I confess I have to be careful here. THE COURT JESTER is a childhood treasure. My sis and I, dragged off the rainy streets into a fleapit cinema, sat back enthralled as a blaze of colour flashed before us, a lavish, comic romp which left us wet-eyed and aching with laughter. So am I guilty of nostalgia? Well, I bought the DVD at Amazon's wonderfully silly price, sat back to watch with intent objectivity and ended up (yes, you guessed it) wet-eyed and aching with laughter.

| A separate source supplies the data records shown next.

Relaxed structures: amorphous As23Ge14S40Se23

A learned potential made each cell by melting and quenching, and DFT then relaxed it at 0 K.

A cell of the glass, with its volume free (As22Ge14S39Se22), relaxed in r2SCAN+rVV10:
97
Lattice="14.016 0 0 0 14.016 0 0 0 14.016" pbc="T T T"
Ge 11.826 0.411 0.118
As 0.444 12.746 0.08
Ge 6.463 9.695 0.163
S 9.739 5.482 0.68
Ge 11.979 8.26 0.8
S 13.446 9.93 0.96
S 13.162 6.495 1.471
S 3.192 0.196 1.591
As 4.729 5.623 1.606
S 10.156 8.835 1.928
S 12.566 3.276 1.977
Se 6.243 1.501 2.117
Ge 11.462 5.193 2.079
As 8.997 6.888 2.311
S 11.875 13.971 2.332
As 6.581 12.245 2.361
As 1.335 13.231 2.379
S 3.425 3.998 2.478
Se 6.855 9.86 2.488
Se 2.265 11.001 2.735
S 9.413 2.474 2.817
As 0.637 9.244 2.768
Se 4.308 7.444 3.164
S 8.624 12.823 3.192
Ge 4.501 0.495 3.377
As 11.519 1.885 3.457
Ge 8.022 0.934 3.577
S 10.355 5.917 3.875
As 2.332 6.573 4.248
Se 5.169 12.451 4.314
Se 12.925 9.644 4.428
Ge 4.319 3.769 4.506
S 6.539 4.151 4.632
S 3.699 1.692 5.089
S 13.403 6.283 5.37
S 8.466 9.067 5.435
S 7.539 0.879 5.743
Se 2.222 8.49 5.693
S 0.357 2.995 5.811
Se 0.401 13.484 5.845
Se 3.276 5.211 6.037
As 13.875 8.349 6.234
As 11.19 12.657 6.421
As 6.62 2.821 6.488
Se 11.088 1.039 6.907
As 6.931 9.823 6.941
Ge 13.448 1.313 6.996
Ge 13.778 4.788 7.001
Se 5.466 7.942 7.228
S 9.101 12.26 7.233
As 0.535 11.664 7.404
As 9.248 8.981 7.532
S 8.487 3.449 7.592
S 9.062 6.73 7.602
S 11.771 4.432 7.895
Se 3.494 13.572 8.078
Se 12.297 11.672 8.309
S 1.202 5.477 8.576
As 3.461 1.902 8.778
Se 5.867 1.742 9.214
S 5.554 5.088 9.22
Se 13.999 1.685 9.266
As 1.687 12.744 9.364
Ge 7.64 4.384 9.462
As 5.972 7.31 9.488
S 12.327 7.67 9.453
Ge 8.968 12.499 9.453
As 11.979 3.037 9.679
Se 9.214 6.155 9.759
S 6.759 12.467 9.829
Se 2.874 10.71 9.895
Ge 13.742 6.062 10.147
S 10.045 0.263 10.213
S 3.885 7.604 10.452
Se 9.441 10.535 10.716
S 3.034 1.801 10.999
As 7.038 10.573 11.079
S 12.851 4.37 11.284
Ge 12.958 8.582 11.403
Se 13.51 10.864 11.369
As 5.196 1.256 11.494
Se 7.942 3.236 11.6
S 0.713 7.252 11.779
As 1.801 10.378 12.021
As 9.325 0.051 12.402
S 5.898 3.272 12.364
Ge 4.48 7.26 12.577
S 11.239 8.086 12.714
S 6.55 6.402 12.788
S 2.293 12.439 12.868
Se 7.899 8.119 13.087
S 6.927 11.609 13.135
S 10.416 1.884 13.247
S 10.859 12.612 13.278
S 13.912 0.847 13.466
Se 3.13 5.736 13.77
S 4.342 9.157 13.763

A cell of the glass, with its volume free (As24Ge14S41Se24), relaxed in r2SCAN+rVV10:
103
Lattice="14.377 0 0 0 14.377 0 0 0 14.377" pbc="T T T"
Ge 1.738 11.827 0.125
As 8.555 12.122 0.263
S 1.33 9.657 0.537
As 3.224 1.746 0.876
Se 10.259 4.89 0.913
Se 13.616 6.507 0.977
As 9.54 2.522 1.137
As 13.317 4.101 1.337
S 6.774 5.805 1.51
Se 7.175 13.572 1.595
Se 4.948 9.77 1.729
S 2.805 12.888 1.766
Ge 4.699 5.012 1.874
Se 9.952 11.064 1.961
S 3.062 6.511 2.116
As 13.094 0.315 2.556
S 0.833 3.759 2.646
Se 13.708 12.314 2.64
S 10.868 0.074 2.863
S 8.506 2.588 3.126
S 12.085 3.961 3.246
Ge 7.257 4.442 3.207
Ge 3.862 8.285 3.218
As 7 11.968 3.424
As 1.49 12.604 3.623
S 5.157 3.795 3.703
S 1.424 0.517 3.949
As 10.61 12.435 3.855
S 1.968 9.143 4.07
Se 13.543 6.576 4.291
As 13.993 4.146 4.488
Se 5.083 12.779 4.648
S 13.909 0.765 4.663
S 8.281 5.748 4.692
Se 5.666 8.076 4.704
Se 8.52 12.95 4.98
Ge 1.16 7.365 5.192
S 2.675 5.731 5.349
As 5.72 0.549 5.539
S 12.256 9.731 5.539
As 10.966 7.858 5.649
S 8.876 8.706 6.213
As 8.364 4.187 6.309
S 10.602 3.83 6.393
Se 11.286 0.438 6.588
Ge 4.807 8.994 6.718
S 3.781 0.676 6.785
S 3.136 10.461 6.861
S 13.497 12.298 6.888
S 6.974 0.137 7.445
S 0.92 7.785 7.389
Ge 2.654 6.379 7.493
S 6.357 10.347 7.549
As 12.361 10.47 7.683
S 11.353 7.214 7.809
As 10.211 2.148 7.881
Se 10.175 11.539 7.951
Se 0.175 0.928 8.146
Ge 9.14 7.505 8.052
S 4.553 7.259 8.176
Se 7.889 5.521 8.257
As 12.659 13.814 8.326
As 4.511 11.514 8.352
Ge 5.188 0.917 8.508
S 1.947 4.65 8.718
S 5.546 3.118 8.867
S 1.746 12.195 9.639
S 11.485 2.484 9.707
As 13.783 2.34 9.914
Ge 3.704 3.928 9.856
Ge 9.523 10.591 10.013
Se 8.435 8.484 10.087
S 4.422 10.133 10.165
S 4.813 14.189 10.404
As 2.318 10.587 10.834
Se 7.907 12.074 10.931
S 8.263 1.072 10.986
S 4.611 5.542 11.073
S 2.755 2.416 11.161
As 11.584 8.104 11.244
Se 11.417 10.488 11.442
As 9.658 13.658 11.408
As 2.786 6.846 11.506
S 8.998 4.501 11.599
Se 13.266 0.776 11.698
As 4.817 1.623 11.784
Se 13.862 8.408 12.033
S 12.503 4.841 12.057
As 9.348 2.415 12.432
As 1.086 0.132 12.468
S 1.56 5.318 12.651
Ge 10.527 5.397 12.976
Ge 13.952 6.277 13.029
S 10.41 7.607 13.142
Se 4.383 7.682 13.163
S 3.558 11.473 13.162
S 0.044 12.687 13.396
Se 4.273 0.239 13.675
S 9.977 13.646 13.678
Se 7.626 2.425 14.112
Se 0.993 1.735 14.29
Se 4.064 3.81 14.328
Ge 3.473 9.499 14.281

A cell of the glass, with its volume free (As22Ge14S39Se22), relaxed in r2SCAN+rVV10:
97
Lattice="14.087 0 0 0 14.087 0 0 0 14.087" pbc="T T T"
Ge 6.518 8.279 0.233
Se 5.175 2.846 0.263
S 5.679 10.339 0.279
As 12.078 9.985 0.42
As 3.664 9.235 0.491
S 9.808 10.064 0.542
Se 7.38 13.089 0.914
S 12.737 4.692 1.093
S 1.368 6.995 1.146
Ge 0.454 3.379 1.289
As 9.465 0.067 1.541
As 11.078 3.161 1.455
S 13.887 1.23 1.569
S 12.411 11.866 1.646
Se 9.373 4.909 1.751
As 2.991 5.432 1.751
Se 12.083 8.205 2.067
S 7.263 7.766 2.266
As 6.176 5.783 2.575
As 10.447 12.114 2.724
S 1.739 3.968 3.014
As 0.176 7.643 2.99
S 1.29 9.601 3.092
S 4.143 6.395 3.471
S 11.821 2.852 3.573
As 6.116 0.051 3.825
S 6.727 2.264 3.859
Se 4.571 11.064 3.929
Se 1.007 12.87 3.901
As 9.295 4.697 4.134
S 11.572 13.264 4.319
S 4.022 0.666 4.452
S 7.201 5.52 4.591
As 10.674 1.214 4.708
Se 10.64 6.662 4.747
Se 7.705 10.43 4.734
As 0.174 10.791 4.68
Ge 3.17 12.735 4.842
S 7.344 13.768 5.736
Se 13.554 4.886 5.84
S 10.905 10.155 5.942
As 7.513 1.939 5.975
As 5.691 10.5 6.027
S 5.647 8.215 6.113
Se 12.465 1.335 6.285
As 4.584 4.028 6.345
S 2.239 6.995 6.273
As 8.931 9.062 6.353
Se 1.65 10.351 6.664
S 2.465 3.225 6.759
Ge 11.578 5.779 6.754
As 10.024 11.889 7.118
Se 2.74 12.369 7.137
Ge 1.406 5.129 7.186
Se 5.581 2.145 7.441
S 10.058 4.219 7.356
Ge 4.107 7.356 7.501
Ge 11.279 2.448 7.958
S 4.981 5.384 8.125
Se 8.522 10.373 8.349
Se 11.997 7.408 8.431
Se 11.957 12.158 8.529
S 9.736 1.125 8.896
S 8.234 7.042 9.249
S 12.914 2.99 9.328
S 1.41 5.371 9.382
As 1.266 7.635 9.447
Se 3.627 8.441 9.519
Se 0.87 14.023 9.578
As 8.059 4.872 10.022
Ge 10.3 7.095 10.085
As 10.947 13.704 10.074
Ge 13.017 1.005 10.371
S 0.345 10.474 10.626
Se 3.967 2.559 10.927
S 7.251 0.177 11.234
Se 10.2 5.026 11.202
S 10.996 8.868 11.321
As 1.396 12.405 11.317
S 8.19 11.216 11.538
S 7.833 2.079 11.687
S 6.563 5.253 11.734
Se 0.778 7.206 11.756
Ge 5.923 3.171 12.115
S 13.248 1.991 12.354
Ge 9.245 9.515 12.542
S 7.873 7.794 12.625
As 0.789 9.436 12.603
S 2.996 10.005 12.563
Ge 8.306 13.03 12.82
S 13.799 12.62 12.861
Ge 3.182 2.402 13.154
Se 10.404 13.93 13.417
S 2.527 0.323 13.547
S 1.567 3.907 13.47
Ge 0.297 0.547 13.592
S 4.598 7.23 13.881

A cell of the glass, with its volume free (As24Ge14S41Se24), relaxed in r2SCAN+rVV10:
103
Lattice="14.3023 0 0 0 14.3023 0 0 0 14.3023" pbc="T T T"
Se 4.201 6.855 0.134
Ge 6.896 12.281 0.058
Ge 13.888 8.722 0.22
As 3.102 12.45 0.246
S 3.089 0.429 0.341
As 5.837 5.053 0.353
S 9.087 12.41 0.492
Se 5.922 10.149 0.583
S 12.569 6.941 0.709
S 1.303 1.098 1.064
As 7.952 7.318 1.444
S 9.258 5.506 1.635
Se 9.509 9.163 1.648
S 6.281 13.825 1.551
Se 9.109 1.544 1.71
Se 12.397 3.323 1.957
Ge 11.484 8.088 2.33
As 8.437 13.608 2.327
As 0.499 9.431 2.378
S 3.206 11.903 2.447
As 4.817 10.343 2.71
Ge 11.086 1.618 3.004
Se 0.942 7.1 2.955
S 12.727 9.794 3.128
Se 12.145 13.818 3.121
Se 3.409 4.69 3.195
As 3.344 7.115 3.303
S 6.9 7.372 3.448
As 9.929 5.231 3.742
S 6.206 11.578 4.006
S 11.343 6.929 4.221
S 3.487 1.092 4.332
S 6.979 3.991 4.426
S 0.878 12.799 4.381
S 0.097 2.186 4.66
Ge 13.695 0.071 4.837
As 7.889 5.99 4.944
S 10.638 2.333 5.091
As 2.886 13.418 5.329
Ge 3.814 4.832 5.519
Ge 2.01 1.935 5.784
Se 3.73 7.149 5.781
As 5.84 10.317 5.839
S 8.04 9.559 6.048
S 9.359 13.243 5.953
Se 5.765 3.673 6.226
S 11.898 10.74 6.214
S 0.392 8.978 6.368
Ge 10.807 0.582 6.468
S 2.272 3.869 6.844
S 12.867 14.177 6.899
As 1.918 10.503 7.074
S 2.075 0.197 7.182
S 5.862 12.184 7.164
Ge 10.232 11.708 7.325
S 13.732 5.847 7.727
As 13.104 9.699 7.824
As 13.049 3.677 7.936
S 8.642 10.217 7.869
S 10.129 1.608 8.32
S 3.3 9.306 8.41
Se 0.356 11.405 8.696
As 6.518 7.693 8.829
S 8.533 6.615 8.94
As 12.073 6.599 9.05
S 5.885 11.463 9.076
Se 5.007 5.805 9.219
S 10.899 12.629 9.238
Se 0.543 2.893 9.433
As 9.191 14.133 9.437
Se 11.342 4.346 9.498
As 1.909 7.91 9.514
As 3.848 12.123 9.975
Se 7.92 3.096 10.183
S 10.408 9.496 10.404
Ge 8.877 7.89 10.739
As 3.753 6.959 10.935
S 6.786 8.62 10.919
As 13.458 1.977 11.127
Se 13.334 7.126 11.105
As 1.318 9.637 11.275
S 10.04 0.235 11.494
S 2.494 5.193 11.502
Se 4.885 13.772 11.469
S 0.802 0.48 11.656
As 5.97 3.38 11.663
Se 3.588 10.469 11.688
Ge 11.547 8.409 11.991
Se 6.835 12.59 11.993
Ge 8.886 2.056 12.061
S 9.851 7.019 12.55
S 6.744 5.303 12.582
S 13.811 3.465 12.865
S 10.278 3.483 13.095
Se 6.873 1.806 13.306
Se 1.595 8.293 13.326
Se 12.367 10.148 13.366
Ge 0.139 0.064 13.747
As 2.51 5.244 13.801
S 12.218 0.326 13.933
Ge 12.113 2.581 14.008
Se 0.758 12.09 14.148
Se 4.113 3.426 14.196

A cell of the glass, with its volume free (As22Ge14S39Se22), relaxed in r2SCAN+rVV10:
97
Lattice="14.0248 0 0 0 14.0248 0 0 0 14.0248" pbc="T T T"
S 13.277 2.554 0.179
S 6.502 7.179 0.41
As 8.88 9.457 0.375
Se 10.9 10.789 0.721
S 1.639 4.59 1.132
S 12.289 5.764 1.336
As 8.309 6.17 1.386
S 3.264 9.008 1.388
S 0.972 11.974 1.431
S 4.527 12.631 1.548
Se 7.206 10.727 1.588
Ge 0.671 2.741 1.883
S 9.516 8.024 2.013
Se 12.552 13.873 1.988
Ge 2.958 11.099 2.054
S 2.058 1.102 2.257
Se 10.204 2.756 2.301
S 13.961 8.823 2.687
S 9.317 13.665 2.688
Ge 11.873 4.308 2.955
As 0.639 13.471 3.098
As 11.008 0.856 3.591
As 7.127 2.762 3.63
S 5.011 3.779 3.604
S 13.554 3.133 3.802
S 6.342 7.353 3.849
Se 2.766 6.704 3.963
Ge 1.541 8.736 4.239
As 12.384 8.666 4.312
Se 11.645 10.954 4.254
Se 2.886 10.727 4.418
As 7.904 13.122 4.363
S 11.088 5.558 4.674
S 8.067 9.996 4.677
Ge 5.915 5.388 4.837
S 7.9 4.367 5.033
As 8.314 7.751 5.002
Se 7.219 1.158 5.453
S 3.161 0.512 5.738
Se 2.032 3.726 5.73
As 9.882 10.604 5.911
Se 0.088 8.429 6.089
S 9.322 12.78 6.119
As 2.69 5.999 6.264
As 12.536 5.16 6.362
Se 13.637 0.478 6.504
S 4.876 5.721 6.806
As 3.672 2.421 6.88
As 5.702 9 6.901
S 7.634 7.632 7.137
Se 11.309 3.213 7.333
As 1.827 13.847 7.417
S 11.499 6.728 7.676
S 6.478 10.935 7.725
S 12.926 11.302 7.745
As 9.037 4.597 7.958
S 7.433 3.06 8.404
Ge 12.742 13.415 8.392
S 2.353 1.672 8.631
Se 4.567 8.507 8.966
S 10.73 0.007 9.128
As 13.131 2.872 9.052
Se 0.373 4.906 9.092
S 10.371 9.223 9.214
As 4.993 13.985 9.191
Ge 12.777 6.58 9.578
Ge 12.323 10.164 9.554
Se 0.191 8.598 9.667
Se 7.249 13.327 9.843
As 5.62 10.497 9.865
Se 3.735 12.081 9.983
S 9.417 5.03 10.093
S 13.917 13.939 10.248
Ge 7.683 3.68 10.552
Se 7.711 8.018 10.705
Ge 11.894 0.672 10.947
S 12.017 2.904 11.026
Se 4.765 1.48 11.08
As 9.798 8.892 11.421
Se 5.871 4.884 11.473
S 11.915 6.549 11.507
S 12.583 11.171 11.503
Se 8.755 11.159 11.605
Ge 6.852 0.6 11.786
S 8.469 2.147 11.953
As 0.084 8.618 12.269
S 5.015 8.901 12.258
Se 1.544 10.565 12.416
Ge 7.313 6.484 12.485
Ge 10.723 11.824 12.64
S 1.733 7.148 12.706
S 11.089 0.003 12.905
Ge 3.085 8.938 13.135
S 9.217 5.701 13.356
S 7.102 13.761 13.832
As 13.772 4.757 13.882
As 5.889 11.795 13.898

A cell of the glass, with its volume free (As24Ge14S41Se24), relaxed in r2SCAN+rVV10:
103
Lattice="14.1969 0 0 0 14.1969 0 0 0 14.1969" pbc="T T T"
Se 12.894 9.198 0
S 2.16 0.478 0.13
As 0.514 13.063 0.149
S 13.134 5.087 0.185
Ge 9.086 11.444 0.24
As 10.529 0.257 0.48
As 6.859 8.622 0.506
Se 12.696 1.237 0.833
S 5.567 1.274 0.872
Ge 3.848 6.812 1.021
S 8.287 6.909 1.024
S 11.017 12.309 0.979
S 1.766 7.665 1.165
Ge 6.653 13.565 1.345
As 11.469 5.986 1.438
Ge 3.828 0.006 1.502
S 0.219 4.272 1.548
S 4.851 12.212 1.463
S 4.141 4.718 1.674
S 5.194 8.308 2.029
Se 7.987 10.21 1.969
S 10.759 4.047 2.432
S 0.248 12.582 2.357
Ge 0.691 6.238 2.521
As 9.681 1.024 2.75
Ge 13.245 0.246 2.922
Se 12.772 7.187 3.072
Se 8.049 13.499 3.249
As 3.055 4.213 3.617
Se 3.455 0.628 3.741
Se 3.103 10.591 3.663
S 6.597 4.199 4.196
Se 11.265 14.152 4.213
Se 0.455 1.567 4.288
S 2.006 6.066 4.313
Ge 10.715 4.477 4.629
Ge 3.395 12.682 4.747
S 9.36 6.182 5.103
S 0.08 9.251 5.06
Se 12.928 4.702 5.441
As 4.775 4.525 5.453
Se 5.596 12.79 5.602
S 9.527 2.944 5.739
Se 4.857 6.898 5.804
As 2.069 10.06 5.79
As 7.963 4.606 5.998
As 13.326 2.413 6.118
Se 1.572 12.433 6.234
S 9.071 9.425 6.39
As 5.744 10.551 6.439
S 1.047 3.271 7.034
S 11.854 7.555 7.028
As 13.672 8.897 7.229
Se 5.535 1.957 7.265
As 8.039 11.245 7.252
S 12.335 10.71 7.542
Se 1.989 1.444 8.009
As 10.631 9.192 8.026
As 4.349 6.409 8.126
S 4.423 10.754 8.235
As 6.992 0.247 8.33
Se 11.368 13.812 8.256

Danny Kaye was unique in that he combined sublime, razor-sharp physical comedy with hilarious tongue-twisting wordplay. I can think of no one else who combined them so skilfully. Comparisons with Jim Carrey amaze me. Like comparing Russell Brand with Peter Sellers - completely different league. And the film outplays most modern equivalents in every area, even the best of them. It's cram-packed with comic sequences of mind-blowing quality. The famous joust with it's glorious build up is just one of them. The Knighting Ceremony is to my mind in the top ten comic scenarios ever filmed. The amazing fencing scene with Basil Rathbone, the hilarous courting sequence with the princess and the glorious finale are just as good. Look out for the fabulous disposal of the king's soldiers into the moat.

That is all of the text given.